Last modified: Mar 04, 2023 By Alexander Williams

Understand How to Work with Table in beautifulsoup

This article will cover everything you need to know about using tables and BeautifulSoup. Specifically, we will go over how to:

  • Find the table within HTML
  • Find the table headers
  • Retrieve the table columns
  • Find the table by class
  • Find the table by ID
  • Find the table in a table
  • Find all tables

By the end of this article, you will understand how to work with tables in BeautifulSoup.

Find table within HTML

To find a table within HTML using BeautifulSoup, follow the code below:

from bs4 import BeautifulSoup

html_doc = '''
<table class="table-1">
  <tr>
    <th>Company</th>
    <th>Contact</th>
    <th>Country</th>
  </tr>
  <tr>
    <td>Alfreds Futterkiste</td>
    <td>Maria Anders</td>
    <td>Germany</td>
  </tr>
  <tr>
    <td>Centro comercial Moctezuma</td>
    <td>Francisco Chang</td>
    <td>Mexico</td>
  </tr>
</table>

<table class="table-2">
  <tr>
    <th>Company</th>
    <th>Contact</th>
    <th>Country</th>
  </tr>
  <tr>
    <td>Facebook</td>
    <td>Mark</td>
    <td>USA</td>
  </tr>
  <tr>
    <td>Centro comercial Newyork</td>
    <td>Newyork Chang</td>
    <td>USA</td>
  </tr>
</table>
'''

# Parse HTML
soup = BeautifulSoup(html_doc, 'html.parser')

# Find the first table
table = soup.find('table')

print(table)

As you can see in the HTML code provided, there are two tables with different class attributes.

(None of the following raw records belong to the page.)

formula  case  method  remark  result
H at the Σ7(321)[-111] symmetric tilt GB in fcc Rh  1.23 solute atoms/nm²  r2SCAN  this method missed its lab check  segregation energy from its most stable site in bulk Rh (negative if bound) (most stable site) -0.27 eV
interfacial diffusion of O along the Ti-terminated Rh(111)–TiN(111) coincidence boundary  16:13 lattice match, 13.9° rotation, strains of -0.4% and -0.4% in TiN  PBEsol  the same calculation in r2SCAN missed its lab check; an idealized interface  segregation energy from its most stable site in bulk Rh (negative if bound) -2.91 eV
crystal & space group & method & volume by a learned potential, on a structure that it relaxed and DFT didn't [Å³ per atom] & formation energy by a learned potential, on a structure that it relaxed and DFT didn't [eV per atom] & energy above rivals by a learned potential, on a structure that it relaxed and DFT didn't [meV per atom] \\
\hline
PbMn$_{6}$O$_{12}$ & I4/m & a learned potential, on a structure that the potential relaxed and DFT didn't & 10.64 & -1.855 & -7 \\
La$_{4}$AsO$_{4}$I & Cmmm & a learned potential, on a structure that the potential relaxed and DFT didn't & 21.36 & -3.141 & 18 \\
V$_{3}$GeB$_{5}$ & P$\bar{3}$m1 & a learned potential, on a structure that the potential relaxed and DFT didn't & 9.04 & -0.623 & 51 \\
Sr$_{2}$NiSn$_{2}$ & P4/mbm & a learned potential, on a structure that the potential relaxed and DFT didn't & 27.18 & -0.405 & 218 \\
HgFe12O13Cl12 & Pm & a learned potential, on a structure that the potential relaxed and DFT didn't & 21.45 & -1.400 & 43 \\
Ba$_{2}$Pd & P6$_{3}$/mmc & a learned potential, on a structure that the potential relaxed and DFT didn't & 34.29 & -0.229 & 196 \\
NiRhGaGe & R3 & a learned potential, on a structure that the potential relaxed and DFT didn't & 13.26 & -0.532 & 23 \\
RuBe$_{2}$H$_{6}$ & Fm$\bar{3}$m & a learned potential, on a structure that the potential relaxed and DFT didn't & 5.98 & 0.145 & 288 \\
Ni$_{3}$AlSi$_{2}$ & Cmcm & a learned potential, on a structure that the potential relaxed and DFT didn't & 11.21 & -0.455 & 94 \\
DFT results

According to r2SCAN+rVV10 with HSE06 band edges, Cu in an interstitial position (Cu$_{i}$) in PNF$_2$ (space group #36) (under the most favorable growth conditions for the defect) has a defect formation energy with E$_F$ halfway between the VBM and CBM of 3.07 eV.

According to r2SCAN with HSE06 band edges, O-site F (FO) in In$_7$GeIrO$_8$ (space group #216) (Wyckoff site 16e at 0.6, 0.6, 0.6, growth conditions giving the lowest defect formation energy) has a formation energy E$_f$ of the defect with charge +1 for a Fermi level at the top of the valence band of -0.97 eV, a formation energy E$_f$ of the defect with charge 0 for a Fermi level at the top of the valence band of 0.41 eV and a formation energy E$_f$ of the defect with charge -1 for a Fermi level at the top of the valence band of 2.31 eV.

At the HSE06 hybrid DFT level, a complex of H in an interstitial position and a vacancy on the As sublattice (H$_{i}$–V$_{As}$) in c-BAs (remark: v_As–H_i can rearrange into a lower defect) shows a total magnetisation (charge state +1) of 1 μ_B.

At the r2SCAN with HSE06 band edges level, interstitial H in Cd(HF)(AsF6)2 (space group P21/c) shows a ZPL (h⁺ capture at q = -1) of 4.49 eV, a structural relaxation energy after a defect of charge -1 captures a hole of 1.90 eV, a ⟨ħω⟩ (h⁺ capture, initial q = -1) of 73 meV, a classical barrier for nonradiative hole capture in charge state -1 of 0.88 eV, an emission peak energy for radiative hole capture in charge state -1 of 2.58 eV and a PL FWHM (300 K, hole capture, initial charge -1) of 0.93 eV.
{"compound": "CaF2-type cobalt disilicide", "method": "DFT-LDA", "average volume per atom [Å3/atom]": 12, "experimental value": "volume = 12.87 Å³/atom (diffraction)"}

Computed values

r²SCAN+rVV10 on rev-vdW-DF2 geometries run on adsorbate-free Cu(111) surface, ordered monolayer of the thiol C11H24S (R-SH → RS* + ½ H2, R = undecyl), 5.21 molecules per nm², 2 per cell (remark: not checked against measurements) finished: bare-substrate work function = 4.95 eV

Calculated properties

Calculations on a strontium-for-yttrium substitution (Sr_Y) in YSeF (yttrium fluoroselenide) (No. 187) (1/8 substitution) with HSE06 yield a calculated width of the largest electronic gap close to E_F of 2.422 eV and a calculated HOMO-LUMO gap of 0.000 eV.

With HSE06, we obtain for CaInAlF6 (P312) a calculated width of the largest electronic gap close to E_F of 5.252 eV and a calculated HOMO-LUMO gap of 5.252 eV.

Experiment gives TeO3 (R-3c) an optical gap of 3.1 eV (at an unstated temperature, by diffuse reflectance). With HSE06, we obtain for TeO3 (tellurium trioxide) (No. 167) a calculated width of the largest electronic gap close to E_F of 2.932 eV and a calculated HOMO-LUMO gap of 2.932 eV.

As measured, LaVO4 (P21/c) has an optical gap of 3.4 eV (roughly, from a Tauc plot that assumes an indirect gap, at room temperature, by diffuse reflectance, on a polycrystal). Calculations on a calcium-for-lanthanum substitution (Ca_La) in LaVO4 (lanthanum vanadate) (No. 14) (1/4 substitution) with HSE06 yield a calculated width of the largest electronic gap close to E_F of 4.138 eV, a calculated HOMO-LUMO gap of 0.402 eV, a total spin magnetic moment of the cell of 1 μB and a maximum local spin moment of 0.309 μB.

InAl2PAs2 (Imm2), (100) surface, 6.1 Å film by PET-OMat-S (machine-learned potential) => surface energy 0.69 J/m²
(100)-oriented Al4CuRu surface (#97), 8.9 Å film by DFT-PBEsol => surface energy 1.85 J/m²
ordered W0.75Mo0.25STe (#6) by r²SCAN+D3(BJ) => lattice constant a 6.106 Å, lattice constant b 3.291 Å, lattice constant c 13.40 Å
(10-11)-oriented Gd2O2Se surface (#164), 12.0 Å film by DFT-PBEsol => electron affinity 1.86 eV
HfC, (110)-oriented film, about 10 Å thick, with Zr for the outermost Hf by DFT-PBE => work function 3.31 eV
Ba2SrHf3O9 (P2/m), neutral Hf vacancy (site 1 of 2), 30-atom cell, from the pure elements by MACE-MPA-0 (machine-learned potential) => formation energy 16.71 eV
ordered NaTa0.5Nb0.5O3 (#146) by SevenNet-0 (machine-learned potential) => formation energy -2.57 eV per atom
ordered Cd0.5Hg0.5Te, (11-20)-oriented film, about 7 Å thick ({110} on the underlying cubic axes) by AM05 => ionization potential 5.09 eV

Q: What does r2SCAN+rVV10 give for P-3m1 SrMg2As2(0001) on a R-3m Ba2NF(0001) substrate?
A: The W_sep is 1.02 J/m², the shortest interatomic distance across the interface is 1.89 Å and the interface dipole is 0.908 eV.

Q: What does r2SCAN+rVV10 give for R3m GeTe(11-20) on P2/c InTaO4(110)?
A: The W_sep is 0.731 J/m², the shortest interatomic distance across the interface is 1.86 Å and the interface dipole is 0.0769 eV.

Task: estimate the r2SCAN+rVV10 result for Pm-3m Na3OCl(110) on a P42/mnm SnO2(110) substrate, fit 2.
Answer: W_sep 0.659 J/m², shortest interatomic distance across the interface 2.25 Å and interface dipole -2.53 eV

Task: estimate the r2SCAN+rVV10 result for Pm-3m LaSn3(111) on R-3m KDyS2(0001) (remark: this method failed a lab check: work of separation).
Answer: W_sep 0.226 J/m²

Task: estimate the r2SCAN+rVV10 result for P63/mmc C(0001) on a Fm-3m LiI(100) substrate (remark: this method failed a lab check: work of separation).
Answer: W_sep 0.257 J/m²

Task: estimate the r2SCAN+rVV10 result for Pm-3m LaPd3(110) on an Im-3m Fe(110) substrate.
Answer: W_sep 4.00 J/m², shortest interatomic distance across the interface 2.51 Å and work function difference (LaPd3 minus Fe) -0.694 eV

Task: estimate the r2SCAN+rVV10 result for I41/amd Sn(110) on P6/mmm YSi2(10-10).
Answer: W_sep 1.40 J/m², shortest interatomic distance across the interface 2.73 Å and work function difference (Sn minus YSi2) -0.0492 eV

Q: What does r2SCAN+rVV10 give for I-42m Cu2CdSnS4(001) on a Cmcm La3TaO7(100) substrate?
A: The W_sep is 1.10 J/m², the shortest interatomic distance across the interface is 1.93 Å and the interface dipole is 3.27 eV.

To find the first table, we can use the following line of code: soup.find('table').

<table class="table-1">
<tr>
<th>Company</th>
<th>Contact</th>
<th>Country</th>
</tr>
<tr>
<td>Alfreds Futterkiste</td>
<td>Maria Anders</td>
<td>Germany</td>
</tr>
<tr>
<td>Centro comercial Moctezuma</td>
<td>Francisco Chang</td>
<td>Mexico</td>
</tr>
</table>

If you need to find all the columns in a table, you can use the find_all() function and specify the tr tag as the parameter.

# Find the first table
table = soup.find('table')

# find all rows in the table
rows = table.find_all('tr')

print(rows)

Output:

[<tr>
<th>Company</th>
<th>Contact</th>
<th>Country</th>
</tr>, <tr>
<td>Alfreds Futterkiste</td>
<td>Maria Anders</td>
<td>Germany</td>
</tr>, <tr>
<td>Centro comercial Moctezuma</td>
<td>Francisco Chang</td>
<td>Mexico</td>
</tr>]

Additionally, if you want to extract the headers of a table, you can use the find_all() function and specify the th tag as the parameter.

# find headers in the table
headers = table.find_all('th')

print(headers)

Output:

[<th>Company</th>, <th>Contact</th>, <th>Country</th>]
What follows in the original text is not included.